◆ **WORK TASK 1**:
From the page on removing broken lines from text, list the four kinds of written material named right after the words "write my own materials like".
◆ **WORK TASK 2**:
Check each statement against the page on removing broken lines from text, answering yes if it agrees and no if it does not, and quote the deciding words exactly: (a) The problem is a rare one. (b) A text of around 20 lines, handled once every 6 months, should be fixed by hand. (c) A WordSmith is a person whose job involves working with text.

◆ **DOCUMENT EXCERPT**:

Removing Broken lines from Text

Removing Broken lines from Text is a WordSmith class on how to remove broken lines, linefeeds before a sentence punctuation (.?!) The cause of this situation (when you create a theWord module) is usually because you copied and pasted text from the Internet (a page in html format). While the problem is extremely common, the solution (apart from going through the text by hand and fixing everything) is not very readily seen (and I have looked).

First some general points on how to fix this

If your text is around 20 lines long, and you do this once every 6 months, fix it by hand and be happy. You are fortunate. But if you make several eSword or theWord modules each week, and some of the works you produce are public domain texts that are thousands of words/sentences in a typical chapter, you need some help.

First of all, for this situation, you simply cannot rely on the manual method. Your time is to expensive to waste it in fixing these texts by hand. It is good to do so for a while to get a feel for what is going on as far as need. I consider this as being a WordSmith. A WordSmith is somebody that has a job of working with text.


Old Carpenter Tools of his Trade
is an explanation of why I, Pastor-Missionary David Cox, write my own materials like tracts, books, sermons, Sunday School material, etc. We produce the material that we use in our ministry and also for evangelism.
Read the short article: Old Carpenter Tools of his Trade.

The next thing you need is a good work processor. And there are word processors like Microsoft Word, but they are “good” for other things rather than search and replace. Here I am talking about searching and replacing maybe 200-300 sets of search words or phrases. For example, replace all the references like Psa cxix:4. to Psa 119:4. If you search and replace Roman numerals and just in Psalms, you are going to have to go up to 150 chapters.

◆ **INFORMATION SUPPLIED**:
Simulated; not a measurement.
{"formula": "Ba2CaGa2As4", "space_group": "C2/m", "property": "lattice thermal conductivity", "of": {"temperature_K": 300}, "method": {"name": "the phonons' Boltzmann equation with three-phonon, four-phonon and isotope scattering, and wave-like tunnelling between branches, on forces from r²SCAN+rVV10", "program": "The DFT code, phono3py 4.13 and FourPhonon 1.3, with our own scripts for the force constants", "known_error": "In our test of r²SCAN near 300 K on 44 crystals that are bonded in three dimensions, it lay typically 13% above single crystals' measured values and 50% above polycrystals', and one in ten was off by a factor of 2."}, "notes": ["Ba and Ca are ordered here on sites with like surroundings, over which a real sample may mix them at random. The conductivity is the ordered model's. Scattering by disorder is left out, so the disordered alloy's may be several times lower, above all where it mixes unlike masses.", "The conductivity is a mean over directions, for the perfect lattice as it is at 0 K, whether or not that survives to this temperature.", "The force constants were fitted to the forces in 158 randomly displaced supercells, without the long-range forces of Born charges, for which the crystal's gap in r²SCAN+rVV10 is too narrow.", "The strongest bonds set the cubic forces' share, which says little of a loosely held atom.", "The carriers' medians are weighted by the heat that each mode carries, and that of the free path needn't be the product of the other two. These medians follow whichever modes still carry the heat, so more scattering can raise them.", "The carriers' speed along a direction is only its part that way, and the figures that name no direction are of the mean.", "Branches are counted from the lowest at each wavevector.", "The phonons' mesh has 1,350 wavevectors, and a listed mode's share of the heat is that of all its equivalent wavevectors together. The modes nearest Γ also stand for the longer waves that the mesh misses, so their shares, and those of the lowest frequencies, depend on the mesh.", "Tunnelling between branches is in the conductivity, and is left out of the shares of the heat and of the medians.", "An element's sites are numbered in the order in which the structure lists them.", "Wavevectors q are in the reciprocal axes of the conventional cell."], "caution": "The crystal's structure or ground state is in some doubt; see the notes after the results.", "structure": {"cell": {"a": 15.885, "b": 4.15, "c": 7.72, "beta": 109.42}, "sites": [["Ba", "4i", 0.1259, 0, 0.5521], ["Ca", "2a", 0, 0, 0], ["Ga", "4i", 0.3338, 0, 0.023], ["As", "4i", 0.2106, 0, 0.1816], ["As", "4i", 0.4784, 0, 0.255]], "relaxed_in": "r²SCAN+rVV10", "starting_structure": "a calculated one from the Alexandria database"}, "values": {"conductivity_W_per_m_K": 2.0, "conductivity_by_axis_W_per_m_K": {"a": 1.5, "b": 3.0, "c": 1.4}, "principal_conductivities_W_per_m_K": [1.4, 1.6, 3.0], "isotopically_pure_conductivity_W_per_m_K": 2.0, "conductivity_in_100_nm_grains_W_per_m_K": 1.5, "conductivity_by_axis_within_one_100_nm_grain_W_per_m_K": {"a": 1.1, "b": 2.3, "c": 0.99}, "frequency_below_which_heat_is_carried_in_100_nm_grains_cm-1": {"50%": 50, "90%": 110}, "percent_of_heat_by_the_lowest_three_branches_in_100_nm_grains": 63, "lattice_thermal_diffusivity_mm2_per_s": 1.3, "isochoric_heat_capacity_MJ_per_m3_K": 1.49, "heat_carriers": {"median_free_path_nm": 21, "median_speed_km_per_s": 2.0, "median_lifetime_ps": 10, "percent_of_heat_capacity_that_carries_half_the_heat": 1.3}, "heat_carriers_along_the_best_direction": {"median_speed_km_per_s": 1.4, "median_lifetime_ps": 8.0, "percent_of_heat_capacity_that_carries_half_the_heat": 1.7}, "heat_carriers_along_the_worst_direction": {"median_speed_km_per_s": 1.4, "median_lifetime_ps": 13, "percent_of_heat_capacity_that_carries_half_the_heat": 0.44}, "frequency_below_which_heat_is_carried_cm-1": {"50%": 42, "90%": 98}, "percent_of_heat_by_frequency_cm-1": {"0 to 20": 13, "20 to 40": 35, "40 to 60": 23, "60 to 80": 12, "80 to 100": 7, "100 to 120": 4, "120 to 140": 1, "over 140": 4}, "percent_of_heat_by_branch": {"1": 20, "2": 25, "3": 26, "4": 4, "5": 4, "6": 2, "7 to 27": 18}, "modes_that_carry_the_most_heat": [{"branch": 3, "at": "q = (0, 1/15, 0)", "equivalent_wavevectors": 2, "frequency_cm-1": 23, "speed_km_per_s": 4.2, "lifetime_ps": 81, "percent_of_heat": 4.0}, {"branch": 3, "at": "q = (0, 0, 1/9)", "equivalent_wavevectors": 2, "frequency_cm-1": 21, "speed_km_per_s": 4.0, "lifetime_ps": 55, "percent_of_heat": 2.2}, {"branch": 3, "at": "q = (1/5, 1/15, 0)", "equivalent_wavevectors": 4, "frequency_cm-1": 28, "speed_km_per_s": 4.0, "lifetime_ps": 23, "percent_of_heat": 1.6}, {"branch": 3, "at": "q = (1/5, 1/15, −1/9)", "equivalent_wavevectors": 4, "frequency_cm-1": 30, "speed_km_per_s": 3.8, "lifetime_ps": 22, "percent_of_heat": 1.4}, {"branch": 3, "at": "q = (1/5, 0, 0)", "equivalent_wavevectors": 2, "frequency_cm-1": 17, "speed_km_per_s": 3.8, "lifetime_ps": 43, "percent_of_heat": 1.3}, {"branch": 2, "at": "q = (1/5, 1/15, 0)", "equivalent_wavevectors": 4, "frequency_cm-1": 17, "speed_km_per_s": 2.3, "lifetime_ps": 45, "percent_of_heat": 1.1}, {"branch": 2, "at": "q = (0, 1/15, 1/9)", "equivalent_wavevectors": 4, "frequency_cm-1": 18, "speed_km_per_s": 2.3, "lifetime_ps": 43, "percent_of_heat": 1.0}, {"branch": 3, "at": "q = (1/5, 0, −1/9)", "equivalent_wavevectors": 2, "frequency_cm-1": 20, "speed_km_per_s": 3.6, "lifetime_ps": 32, "percent_of_heat": 1.0}], "heat_capacity_weighted_anharmonic_linewidth_percent_of_frequency": 1.9, "cubic_forces_at_classical_thermal_displacements_percent_of_harmonic": 21, "four_phonon_percent_of_heat_carrying_phonons_scattering": 5, "tunnelling_percent_of_conductivity": 5}, "ground_state": {"method": "r²SCAN+rVV10", "program": "dft", "energy_above_hull_meV_per_atom": 6, "magnetic_order": "none"}, "notes_on_the_results": {"notes": ["The direction of the lowest principal value lies 22° from c.", "The conductivity would be 6% higher without four-phonon scattering, and 2% lower in the relaxation-time approximation.", "Our own correction for the longest sound waves, which phono3py's mesh samples poorly, gives 10% of the conductivity.", "The grains' walls are taken to scatter every phonon. The conductivity in grains includes 0.10 W/(m K) of tunnelling, which was calculated again with the walls' scattering added to the modes' widths. The values by axis within one grain include tunnelling.", "Tunnelling isn't calculated again for the mean values without four-phonon scattering and with one isotope of each element, but is held at 0.10 W/(m K).", "By the fitted force constants, the lowest optical mode at Γ is 58 cm⁻¹, moving the atoms mostly along b, with 96% of its kinetic energy on Ba; and the lowest mode of the waves that double the cell, at q = (0, 0, 1/2), is 33 cm⁻¹, moving the atoms mostly along b, with 40% of its kinetic energy on As (25% on As1 and 15% on As2), 31% on Ba and 24% on Ga. Under 40 cm⁻¹ the fit can be off by tens of cm⁻¹, and can hide a weak instability. A mode can be low because its atoms are heavy, so these shares needn't show which atom is held most loosely.", "A separate calculation of its harmonic spectrum, by frozen waves, found no imaginary mode at its own wavevectors.", "The remaining notes are on the crystal's structure and ground state.", "In r²SCAN+rVV10, a gap as narrow as this crystal's is often half the real one, or less."]}, "run_times": {"this_property": ["Drawing of randomly displaced supercells: 1 s on 4 vCPUs (AMD EPYC).", "r²SCAN+rVV10 single point, 162 runs: from 9 s (36 atoms, 18 k-points) to 50 s (45 atoms, 24 k-points) on 16 vCPUs (AMD EPYC), summing to 62 min.", "phono3py and FourPhonon, phonon Boltzmann transport with three-phonon scattering and randomly sampled four-phonon processes, after a fit of force constants to given forces (9 atoms, 1,350 three-phonon q-points): 5.9 min on 16 vCPUs (AMD EPYC).", "Together these used 18 vCPU-hours."]}}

◆ **REPLY 1**:
- tracts
- books
- sermons
- Sunday School material

◆ **REPLY 2**:
(a) No: "the problem is extremely common"
(b) Yes: "If your text is around 20 lines long, and you do this once every 6 months, fix it by hand and be happy."
(c) Yes: "A WordSmith is somebody that has a job of working with text."